=== Exercise passage ===
+-------+
1

I need to handle empty input and remove the stack trace from output.

Here's a snippet of my code:

public class TestShape
{
    public static void main(String args[])
    {

        for(int i = 0; i < args.length; i++)
        {
            try
            {
                Integer.parseInt(args[i]);
            }

            catch(NumberFormatException nfe)
            {
                System.err.println("\n" + "NumberFormatException is caught" + "\n" + "Please input 1, 2 or 3 valid numbers only");
            }

            if (args.length==0 ||args.length>3||Integer.parseInt(args[i])<0) 
                throw new IllegalArgumentException("\n" + "IllegalArgumentException is caught" + "\n" + "Please input 1, 2 or 3 valid numbers only");
        }

I have two problems, first is when a user inputs no value on the command line, it's supposed to throw a IllegalArguementException and the appropriate error message. When I run this code and input no values it runs without throwing the exception. It looks something like this:

C:\Users\XXX\Desktop\Folder>java TestShape

C:\Users\XXX\Desktop\Folder>_

The second problem is when I try out the other exceptions (putting a string instead of an int, negative numbers, exceeding more than 3 numbers etc.) it outputs the proper message but it also prints out the stack trace:

C:\Users\Chef Boi Logro\Desktop\Folder\ICS 112\Lab Exercises\LE8\New>java TestShape -1 2 -3

Exception in thread "main" java.lang.IllegalArgumentException:

IllegalArgumentException is caught Please input 1, 2 or 3 valid numbers only at TestShape.main(TestShape.java:19)
+-------+
=== Your goal ===
Using the forum post about empty input and the stack trace, answer these short questions.
(a) What is the name of the public class in the code snippet?
(b) Which exception type does the catch block handle?
(c) Which three arguments follow "java TestShape" in the command that leads to the line beginning "Exception in thread"?
+-------+
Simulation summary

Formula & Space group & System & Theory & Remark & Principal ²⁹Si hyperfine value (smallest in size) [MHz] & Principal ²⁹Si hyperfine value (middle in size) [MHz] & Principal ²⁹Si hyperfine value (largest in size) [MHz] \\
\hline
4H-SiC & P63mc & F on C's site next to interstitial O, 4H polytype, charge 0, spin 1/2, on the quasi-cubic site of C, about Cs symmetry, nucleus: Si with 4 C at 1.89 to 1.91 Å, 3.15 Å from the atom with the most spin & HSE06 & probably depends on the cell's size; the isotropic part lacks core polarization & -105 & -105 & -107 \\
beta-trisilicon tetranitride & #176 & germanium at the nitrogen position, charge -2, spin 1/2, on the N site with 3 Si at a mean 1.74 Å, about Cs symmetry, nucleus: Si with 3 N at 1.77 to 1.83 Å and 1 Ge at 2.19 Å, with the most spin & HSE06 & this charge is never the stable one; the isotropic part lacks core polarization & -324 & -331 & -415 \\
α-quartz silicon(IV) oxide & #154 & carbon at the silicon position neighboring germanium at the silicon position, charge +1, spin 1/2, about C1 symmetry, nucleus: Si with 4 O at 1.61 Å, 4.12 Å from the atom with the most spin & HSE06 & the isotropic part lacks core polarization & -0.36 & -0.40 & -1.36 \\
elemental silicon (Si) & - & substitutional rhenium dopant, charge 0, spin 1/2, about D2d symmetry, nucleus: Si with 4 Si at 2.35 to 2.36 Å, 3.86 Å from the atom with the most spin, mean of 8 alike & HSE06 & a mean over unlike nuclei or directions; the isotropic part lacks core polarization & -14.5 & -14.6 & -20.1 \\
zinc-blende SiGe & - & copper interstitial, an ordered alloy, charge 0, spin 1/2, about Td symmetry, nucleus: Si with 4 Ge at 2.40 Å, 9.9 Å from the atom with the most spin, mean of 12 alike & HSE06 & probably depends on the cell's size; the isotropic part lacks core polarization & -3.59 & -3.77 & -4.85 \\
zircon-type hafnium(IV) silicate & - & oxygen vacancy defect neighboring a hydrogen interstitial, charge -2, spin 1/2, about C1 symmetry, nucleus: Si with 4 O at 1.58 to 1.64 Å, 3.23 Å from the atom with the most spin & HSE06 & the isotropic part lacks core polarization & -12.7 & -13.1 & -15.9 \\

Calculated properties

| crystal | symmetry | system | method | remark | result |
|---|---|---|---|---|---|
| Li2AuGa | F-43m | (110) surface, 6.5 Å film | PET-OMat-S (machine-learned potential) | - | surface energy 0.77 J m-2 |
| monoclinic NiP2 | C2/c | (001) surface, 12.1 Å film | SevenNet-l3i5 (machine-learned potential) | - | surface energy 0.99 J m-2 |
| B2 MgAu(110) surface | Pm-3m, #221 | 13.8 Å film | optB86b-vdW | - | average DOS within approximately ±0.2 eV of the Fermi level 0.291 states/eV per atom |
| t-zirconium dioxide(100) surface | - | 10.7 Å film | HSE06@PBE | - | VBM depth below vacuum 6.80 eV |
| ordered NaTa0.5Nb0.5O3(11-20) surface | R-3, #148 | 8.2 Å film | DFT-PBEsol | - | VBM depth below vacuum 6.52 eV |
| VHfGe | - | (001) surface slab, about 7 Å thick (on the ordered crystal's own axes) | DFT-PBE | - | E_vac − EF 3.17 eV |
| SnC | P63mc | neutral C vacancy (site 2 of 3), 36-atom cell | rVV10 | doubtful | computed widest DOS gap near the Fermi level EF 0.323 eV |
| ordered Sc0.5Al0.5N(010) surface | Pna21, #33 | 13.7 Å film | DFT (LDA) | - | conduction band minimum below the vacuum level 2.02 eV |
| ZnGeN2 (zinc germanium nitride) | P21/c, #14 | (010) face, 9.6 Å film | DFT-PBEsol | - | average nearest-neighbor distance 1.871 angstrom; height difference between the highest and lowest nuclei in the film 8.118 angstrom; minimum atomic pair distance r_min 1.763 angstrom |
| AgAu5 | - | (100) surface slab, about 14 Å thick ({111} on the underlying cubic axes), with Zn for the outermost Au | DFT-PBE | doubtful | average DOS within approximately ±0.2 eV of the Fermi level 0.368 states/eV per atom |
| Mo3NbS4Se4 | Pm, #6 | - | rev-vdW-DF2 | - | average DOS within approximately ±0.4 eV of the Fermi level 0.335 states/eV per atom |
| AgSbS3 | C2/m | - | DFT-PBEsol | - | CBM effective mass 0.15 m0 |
+-------+
=== Response box ===
(a) TestShape
(b) NumberFormatException
(c) -1 2 -3